Exercise instructions: Look below for the line holding "trigonal PbBeZn₂Te₄ (P3m1)" and the line holding "tetragonal TaAg (P4/mmm)". Transcribe exactly those lines and all lines between them, nothing more.
─── Dataset excerpts ───
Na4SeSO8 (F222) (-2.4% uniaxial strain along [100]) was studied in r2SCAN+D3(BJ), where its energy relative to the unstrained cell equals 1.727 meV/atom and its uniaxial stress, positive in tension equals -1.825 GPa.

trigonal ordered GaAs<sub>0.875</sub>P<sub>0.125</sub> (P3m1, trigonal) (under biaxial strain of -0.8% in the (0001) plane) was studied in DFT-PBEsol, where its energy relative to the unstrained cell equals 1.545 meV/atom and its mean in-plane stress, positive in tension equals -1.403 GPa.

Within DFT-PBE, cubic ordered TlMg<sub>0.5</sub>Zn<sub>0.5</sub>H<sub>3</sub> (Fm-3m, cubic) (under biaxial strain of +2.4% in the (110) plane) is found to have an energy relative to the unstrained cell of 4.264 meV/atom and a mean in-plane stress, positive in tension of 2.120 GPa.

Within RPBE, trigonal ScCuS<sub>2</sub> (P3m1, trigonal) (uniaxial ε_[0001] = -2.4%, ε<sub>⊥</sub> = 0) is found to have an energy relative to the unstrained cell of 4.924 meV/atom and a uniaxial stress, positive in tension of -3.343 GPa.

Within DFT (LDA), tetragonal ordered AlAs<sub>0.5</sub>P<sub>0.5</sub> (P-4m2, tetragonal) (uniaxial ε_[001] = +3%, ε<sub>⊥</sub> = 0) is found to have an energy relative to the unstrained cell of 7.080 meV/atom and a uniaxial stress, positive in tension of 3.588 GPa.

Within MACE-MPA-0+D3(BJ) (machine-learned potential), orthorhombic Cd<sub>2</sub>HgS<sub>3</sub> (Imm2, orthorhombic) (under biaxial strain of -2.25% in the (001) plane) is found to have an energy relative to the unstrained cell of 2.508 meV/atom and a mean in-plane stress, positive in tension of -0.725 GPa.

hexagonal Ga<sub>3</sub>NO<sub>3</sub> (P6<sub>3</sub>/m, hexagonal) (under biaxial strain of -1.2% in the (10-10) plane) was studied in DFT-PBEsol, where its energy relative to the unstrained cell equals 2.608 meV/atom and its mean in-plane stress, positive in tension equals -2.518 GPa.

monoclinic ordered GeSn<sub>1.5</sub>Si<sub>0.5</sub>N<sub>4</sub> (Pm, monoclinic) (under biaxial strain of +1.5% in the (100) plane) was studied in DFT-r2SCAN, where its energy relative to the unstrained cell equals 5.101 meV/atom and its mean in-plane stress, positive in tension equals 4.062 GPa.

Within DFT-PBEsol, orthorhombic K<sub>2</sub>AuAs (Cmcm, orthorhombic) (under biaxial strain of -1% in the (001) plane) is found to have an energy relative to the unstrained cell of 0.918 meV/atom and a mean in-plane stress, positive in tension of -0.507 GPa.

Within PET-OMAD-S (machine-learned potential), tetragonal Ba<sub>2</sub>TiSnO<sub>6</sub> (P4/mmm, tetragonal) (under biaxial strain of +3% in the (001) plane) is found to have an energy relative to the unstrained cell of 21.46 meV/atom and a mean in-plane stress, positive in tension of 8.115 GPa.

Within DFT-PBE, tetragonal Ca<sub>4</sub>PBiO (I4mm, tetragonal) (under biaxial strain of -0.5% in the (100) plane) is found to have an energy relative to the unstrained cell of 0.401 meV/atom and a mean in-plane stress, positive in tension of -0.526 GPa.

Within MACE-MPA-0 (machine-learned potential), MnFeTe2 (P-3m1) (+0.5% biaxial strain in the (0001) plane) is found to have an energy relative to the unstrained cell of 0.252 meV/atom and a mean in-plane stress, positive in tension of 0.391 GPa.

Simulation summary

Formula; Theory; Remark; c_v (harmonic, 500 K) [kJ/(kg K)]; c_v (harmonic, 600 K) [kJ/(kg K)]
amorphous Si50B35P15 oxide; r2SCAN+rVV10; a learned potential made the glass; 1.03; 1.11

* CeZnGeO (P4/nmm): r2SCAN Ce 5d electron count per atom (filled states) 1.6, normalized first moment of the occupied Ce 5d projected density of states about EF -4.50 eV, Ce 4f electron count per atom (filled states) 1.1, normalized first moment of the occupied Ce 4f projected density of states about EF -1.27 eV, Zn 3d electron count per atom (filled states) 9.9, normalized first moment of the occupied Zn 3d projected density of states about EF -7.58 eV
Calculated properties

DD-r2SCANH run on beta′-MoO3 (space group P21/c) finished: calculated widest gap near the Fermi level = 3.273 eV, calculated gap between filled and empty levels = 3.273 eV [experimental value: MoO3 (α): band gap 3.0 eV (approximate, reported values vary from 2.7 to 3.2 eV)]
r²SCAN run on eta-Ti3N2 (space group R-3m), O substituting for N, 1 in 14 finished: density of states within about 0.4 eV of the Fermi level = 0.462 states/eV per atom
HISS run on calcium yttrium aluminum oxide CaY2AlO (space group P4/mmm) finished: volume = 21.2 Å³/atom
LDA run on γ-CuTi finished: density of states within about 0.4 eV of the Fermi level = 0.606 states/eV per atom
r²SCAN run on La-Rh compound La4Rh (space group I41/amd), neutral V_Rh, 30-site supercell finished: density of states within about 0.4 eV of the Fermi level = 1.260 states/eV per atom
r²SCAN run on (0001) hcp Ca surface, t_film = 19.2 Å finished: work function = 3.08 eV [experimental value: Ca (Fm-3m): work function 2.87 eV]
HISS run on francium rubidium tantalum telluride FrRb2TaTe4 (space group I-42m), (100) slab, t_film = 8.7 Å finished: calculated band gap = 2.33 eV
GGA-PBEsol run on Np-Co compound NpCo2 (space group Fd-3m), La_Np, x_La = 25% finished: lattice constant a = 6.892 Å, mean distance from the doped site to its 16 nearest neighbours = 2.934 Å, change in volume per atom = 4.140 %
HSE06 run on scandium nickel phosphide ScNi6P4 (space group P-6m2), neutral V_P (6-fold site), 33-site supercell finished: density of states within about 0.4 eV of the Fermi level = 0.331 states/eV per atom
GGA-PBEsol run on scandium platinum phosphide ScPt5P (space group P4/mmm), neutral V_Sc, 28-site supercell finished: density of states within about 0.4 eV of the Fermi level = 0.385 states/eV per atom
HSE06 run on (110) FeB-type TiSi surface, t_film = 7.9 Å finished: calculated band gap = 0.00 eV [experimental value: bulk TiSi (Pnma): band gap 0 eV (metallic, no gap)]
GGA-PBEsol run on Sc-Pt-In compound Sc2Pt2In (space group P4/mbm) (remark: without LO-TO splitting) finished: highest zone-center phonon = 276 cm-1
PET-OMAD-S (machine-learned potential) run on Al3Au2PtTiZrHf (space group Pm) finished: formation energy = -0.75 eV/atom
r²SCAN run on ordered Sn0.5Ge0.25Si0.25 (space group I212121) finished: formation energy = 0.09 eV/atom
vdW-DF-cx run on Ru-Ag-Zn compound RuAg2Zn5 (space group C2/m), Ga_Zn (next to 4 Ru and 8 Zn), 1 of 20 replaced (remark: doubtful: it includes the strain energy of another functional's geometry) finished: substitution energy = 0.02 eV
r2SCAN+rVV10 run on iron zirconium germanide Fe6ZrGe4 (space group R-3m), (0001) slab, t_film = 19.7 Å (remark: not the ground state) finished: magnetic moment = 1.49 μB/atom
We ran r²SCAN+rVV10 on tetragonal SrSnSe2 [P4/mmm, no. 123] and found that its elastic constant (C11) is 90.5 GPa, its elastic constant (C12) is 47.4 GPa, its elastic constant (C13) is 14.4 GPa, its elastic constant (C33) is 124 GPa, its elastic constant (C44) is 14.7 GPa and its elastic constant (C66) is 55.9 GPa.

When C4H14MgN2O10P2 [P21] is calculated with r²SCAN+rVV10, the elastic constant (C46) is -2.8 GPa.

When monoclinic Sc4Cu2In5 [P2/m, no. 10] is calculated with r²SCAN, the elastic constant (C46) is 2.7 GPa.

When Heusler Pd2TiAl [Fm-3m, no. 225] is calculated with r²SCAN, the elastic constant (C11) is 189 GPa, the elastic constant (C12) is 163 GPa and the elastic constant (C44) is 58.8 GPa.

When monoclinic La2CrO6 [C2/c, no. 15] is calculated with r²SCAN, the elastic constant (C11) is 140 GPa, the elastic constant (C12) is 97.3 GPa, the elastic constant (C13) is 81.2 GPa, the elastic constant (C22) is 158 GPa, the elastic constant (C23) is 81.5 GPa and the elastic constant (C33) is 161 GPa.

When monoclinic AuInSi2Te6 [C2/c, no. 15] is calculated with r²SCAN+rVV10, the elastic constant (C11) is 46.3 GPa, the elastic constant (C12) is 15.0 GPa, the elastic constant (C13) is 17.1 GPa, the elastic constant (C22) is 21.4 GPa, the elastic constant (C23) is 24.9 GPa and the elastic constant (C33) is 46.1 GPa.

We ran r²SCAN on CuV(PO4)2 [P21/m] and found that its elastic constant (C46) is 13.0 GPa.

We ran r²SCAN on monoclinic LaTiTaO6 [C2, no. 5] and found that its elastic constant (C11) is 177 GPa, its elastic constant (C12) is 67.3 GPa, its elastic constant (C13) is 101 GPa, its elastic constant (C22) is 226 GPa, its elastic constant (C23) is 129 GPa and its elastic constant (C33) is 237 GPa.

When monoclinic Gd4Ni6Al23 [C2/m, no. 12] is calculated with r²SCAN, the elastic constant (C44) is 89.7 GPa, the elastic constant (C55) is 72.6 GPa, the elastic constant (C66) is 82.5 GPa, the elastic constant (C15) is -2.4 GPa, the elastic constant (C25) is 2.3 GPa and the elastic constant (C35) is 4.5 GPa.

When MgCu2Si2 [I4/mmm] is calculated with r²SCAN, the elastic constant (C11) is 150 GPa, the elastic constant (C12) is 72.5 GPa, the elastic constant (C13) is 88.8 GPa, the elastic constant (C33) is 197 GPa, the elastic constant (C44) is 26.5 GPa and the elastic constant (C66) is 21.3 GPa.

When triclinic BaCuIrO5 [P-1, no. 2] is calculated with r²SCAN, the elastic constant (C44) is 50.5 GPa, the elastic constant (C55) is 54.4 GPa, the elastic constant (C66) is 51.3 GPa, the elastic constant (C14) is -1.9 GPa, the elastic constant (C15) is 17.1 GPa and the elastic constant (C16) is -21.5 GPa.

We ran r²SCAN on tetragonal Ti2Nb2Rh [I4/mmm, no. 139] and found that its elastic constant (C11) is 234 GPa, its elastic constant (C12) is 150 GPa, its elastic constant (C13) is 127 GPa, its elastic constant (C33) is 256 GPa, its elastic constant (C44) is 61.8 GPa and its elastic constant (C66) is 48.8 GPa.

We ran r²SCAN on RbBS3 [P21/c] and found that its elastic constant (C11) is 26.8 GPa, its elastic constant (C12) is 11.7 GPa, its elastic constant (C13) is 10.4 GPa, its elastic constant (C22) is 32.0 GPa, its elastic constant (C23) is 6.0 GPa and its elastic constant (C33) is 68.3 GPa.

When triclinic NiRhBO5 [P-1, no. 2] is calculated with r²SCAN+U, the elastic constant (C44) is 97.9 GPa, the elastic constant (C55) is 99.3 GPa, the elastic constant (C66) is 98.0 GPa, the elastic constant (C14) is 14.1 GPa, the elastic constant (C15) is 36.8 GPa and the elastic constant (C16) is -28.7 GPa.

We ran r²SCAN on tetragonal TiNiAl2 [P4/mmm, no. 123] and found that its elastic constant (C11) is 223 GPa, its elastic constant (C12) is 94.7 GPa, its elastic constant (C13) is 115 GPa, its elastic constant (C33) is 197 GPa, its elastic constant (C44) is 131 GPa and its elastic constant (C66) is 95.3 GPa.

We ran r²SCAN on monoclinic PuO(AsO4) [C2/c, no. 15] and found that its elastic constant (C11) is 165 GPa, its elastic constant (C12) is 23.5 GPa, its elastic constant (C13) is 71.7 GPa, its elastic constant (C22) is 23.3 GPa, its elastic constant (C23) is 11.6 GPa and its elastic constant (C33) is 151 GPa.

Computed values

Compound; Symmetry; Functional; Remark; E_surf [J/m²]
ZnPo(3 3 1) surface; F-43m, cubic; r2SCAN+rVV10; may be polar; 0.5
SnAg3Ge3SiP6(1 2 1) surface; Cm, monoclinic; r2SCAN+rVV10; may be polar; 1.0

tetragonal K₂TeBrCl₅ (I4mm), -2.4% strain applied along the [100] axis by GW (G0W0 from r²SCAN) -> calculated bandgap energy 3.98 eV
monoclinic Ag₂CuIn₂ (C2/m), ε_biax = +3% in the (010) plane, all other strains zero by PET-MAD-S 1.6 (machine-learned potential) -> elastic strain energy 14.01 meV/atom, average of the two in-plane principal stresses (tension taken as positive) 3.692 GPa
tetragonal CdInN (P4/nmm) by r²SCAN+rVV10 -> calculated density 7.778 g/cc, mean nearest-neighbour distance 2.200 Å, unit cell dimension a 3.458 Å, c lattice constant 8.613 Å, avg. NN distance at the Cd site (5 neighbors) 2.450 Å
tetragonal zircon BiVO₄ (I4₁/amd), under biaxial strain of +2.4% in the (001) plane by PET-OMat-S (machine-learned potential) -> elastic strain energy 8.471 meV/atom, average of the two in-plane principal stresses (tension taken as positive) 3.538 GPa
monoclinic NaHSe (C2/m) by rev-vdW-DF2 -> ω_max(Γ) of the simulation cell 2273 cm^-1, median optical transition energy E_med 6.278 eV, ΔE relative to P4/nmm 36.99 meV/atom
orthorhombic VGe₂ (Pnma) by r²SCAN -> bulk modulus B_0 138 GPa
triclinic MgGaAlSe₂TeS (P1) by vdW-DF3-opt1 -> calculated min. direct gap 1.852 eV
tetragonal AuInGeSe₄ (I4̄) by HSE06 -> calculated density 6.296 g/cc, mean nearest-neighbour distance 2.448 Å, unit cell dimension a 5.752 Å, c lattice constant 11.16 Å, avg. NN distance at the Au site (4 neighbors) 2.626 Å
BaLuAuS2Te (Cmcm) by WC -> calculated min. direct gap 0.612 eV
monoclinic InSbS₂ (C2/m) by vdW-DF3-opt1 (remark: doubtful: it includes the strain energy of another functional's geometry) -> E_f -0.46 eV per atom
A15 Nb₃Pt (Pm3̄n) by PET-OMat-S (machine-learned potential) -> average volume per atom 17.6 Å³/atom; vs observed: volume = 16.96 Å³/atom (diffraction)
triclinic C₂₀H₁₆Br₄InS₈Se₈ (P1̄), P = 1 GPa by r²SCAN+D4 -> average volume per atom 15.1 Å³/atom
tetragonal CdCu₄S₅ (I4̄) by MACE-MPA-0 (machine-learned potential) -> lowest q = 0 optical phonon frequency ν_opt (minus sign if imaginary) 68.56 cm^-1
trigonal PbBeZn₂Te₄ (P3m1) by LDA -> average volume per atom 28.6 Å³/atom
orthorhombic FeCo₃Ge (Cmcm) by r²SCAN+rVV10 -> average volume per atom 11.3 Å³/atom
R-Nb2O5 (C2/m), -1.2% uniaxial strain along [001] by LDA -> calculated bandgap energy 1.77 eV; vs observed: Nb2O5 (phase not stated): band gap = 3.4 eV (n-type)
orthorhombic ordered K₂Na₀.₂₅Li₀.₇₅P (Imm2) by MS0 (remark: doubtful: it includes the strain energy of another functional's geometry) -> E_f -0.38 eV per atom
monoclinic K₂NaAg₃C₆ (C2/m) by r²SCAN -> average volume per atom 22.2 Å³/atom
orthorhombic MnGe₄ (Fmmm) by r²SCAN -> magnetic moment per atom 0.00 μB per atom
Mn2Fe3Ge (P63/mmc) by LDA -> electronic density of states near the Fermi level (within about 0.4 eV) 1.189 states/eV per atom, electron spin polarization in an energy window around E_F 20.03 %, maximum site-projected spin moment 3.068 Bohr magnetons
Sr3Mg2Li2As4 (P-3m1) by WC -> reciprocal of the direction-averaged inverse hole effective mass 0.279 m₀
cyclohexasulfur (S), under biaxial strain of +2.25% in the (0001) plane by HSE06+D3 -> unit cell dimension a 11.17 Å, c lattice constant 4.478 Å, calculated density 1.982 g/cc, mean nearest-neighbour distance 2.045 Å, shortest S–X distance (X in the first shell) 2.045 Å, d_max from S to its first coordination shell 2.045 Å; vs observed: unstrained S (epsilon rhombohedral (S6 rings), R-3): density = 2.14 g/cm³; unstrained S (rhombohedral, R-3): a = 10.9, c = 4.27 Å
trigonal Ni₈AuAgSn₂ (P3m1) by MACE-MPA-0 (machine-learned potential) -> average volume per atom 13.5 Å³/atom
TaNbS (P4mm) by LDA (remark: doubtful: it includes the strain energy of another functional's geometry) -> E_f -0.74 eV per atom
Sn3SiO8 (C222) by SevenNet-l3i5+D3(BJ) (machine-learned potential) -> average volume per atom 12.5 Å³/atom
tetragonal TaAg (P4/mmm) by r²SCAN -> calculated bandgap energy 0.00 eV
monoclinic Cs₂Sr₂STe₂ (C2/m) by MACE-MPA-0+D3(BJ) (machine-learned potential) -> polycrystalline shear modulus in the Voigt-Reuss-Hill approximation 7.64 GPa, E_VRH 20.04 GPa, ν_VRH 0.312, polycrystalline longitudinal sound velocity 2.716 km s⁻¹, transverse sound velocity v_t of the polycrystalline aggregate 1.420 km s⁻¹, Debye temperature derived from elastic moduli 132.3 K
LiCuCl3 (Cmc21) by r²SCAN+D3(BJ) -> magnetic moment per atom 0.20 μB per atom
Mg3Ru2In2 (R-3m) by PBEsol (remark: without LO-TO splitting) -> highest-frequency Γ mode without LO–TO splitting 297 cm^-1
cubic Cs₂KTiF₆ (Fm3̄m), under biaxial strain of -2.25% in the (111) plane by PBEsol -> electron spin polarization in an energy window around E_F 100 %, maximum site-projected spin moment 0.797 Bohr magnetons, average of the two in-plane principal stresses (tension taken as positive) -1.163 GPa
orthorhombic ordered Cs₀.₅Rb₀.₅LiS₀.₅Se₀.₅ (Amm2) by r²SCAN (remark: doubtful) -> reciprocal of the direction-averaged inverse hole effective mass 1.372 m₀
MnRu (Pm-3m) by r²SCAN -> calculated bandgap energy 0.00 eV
───
Output of the exercise:
trigonal PbBeZn₂Te₄ (P3m1) by LDA -> average volume per atom 28.6 Å³/atom
orthorhombic FeCo₃Ge (Cmcm) by r²SCAN+rVV10 -> average volume per atom 11.3 Å³/atom
R-Nb2O5 (C2/m), -1.2% uniaxial strain along [001] by LDA -> calculated bandgap energy 1.77 eV; vs observed: Nb2O5 (phase not stated): band gap = 3.4 eV (n-type)
orthorhombic ordered K₂Na₀.₂₅Li₀.₇₅P (Imm2) by MS0 (remark: doubtful: it includes the strain energy of another functional's geometry) -> E_f -0.38 eV per atom
monoclinic K₂NaAg₃C₆ (C2/m) by r²SCAN -> average volume per atom 22.2 Å³/atom
orthorhombic MnGe₄ (Fmmm) by r²SCAN -> magnetic moment per atom 0.00 μB per atom
Mn2Fe3Ge (P63/mmc) by LDA -> electronic density of states near the Fermi level (within about 0.4 eV) 1.189 states/eV per atom, electron spin polarization in an energy window around E_F 20.03 %, maximum site-projected spin moment 3.068 Bohr magnetons
Sr3Mg2Li2As4 (P-3m1) by WC -> reciprocal of the direction-averaged inverse hole effective mass 0.279 m₀
cyclohexasulfur (S), under biaxial strain of +2.25% in the (0001) plane by HSE06+D3 -> unit cell dimension a 11.17 Å, c lattice constant 4.478 Å, calculated density 1.982 g/cc, mean nearest-neighbour distance 2.045 Å, shortest S–X distance (X in the first shell) 2.045 Å, d_max from S to its first coordination shell 2.045 Å; vs observed: unstrained S (epsilon rhombohedral (S6 rings), R-3): density = 2.14 g/cm³; unstrained S (rhombohedral, R-3): a = 10.9, c = 4.27 Å
trigonal Ni₈AuAgSn₂ (P3m1) by MACE-MPA-0 (machine-learned potential) -> average volume per atom 13.5 Å³/atom
TaNbS (P4mm) by LDA (remark: doubtful: it includes the strain energy of another functional's geometry) -> E_f -0.74 eV per atom
Sn3SiO8 (C222) by SevenNet-l3i5+D3(BJ) (machine-learned potential) -> average volume per atom 12.5 Å³/atom
tetragonal TaAg (P4/mmm) by r²SCAN -> calculated bandgap energy 0.00 eV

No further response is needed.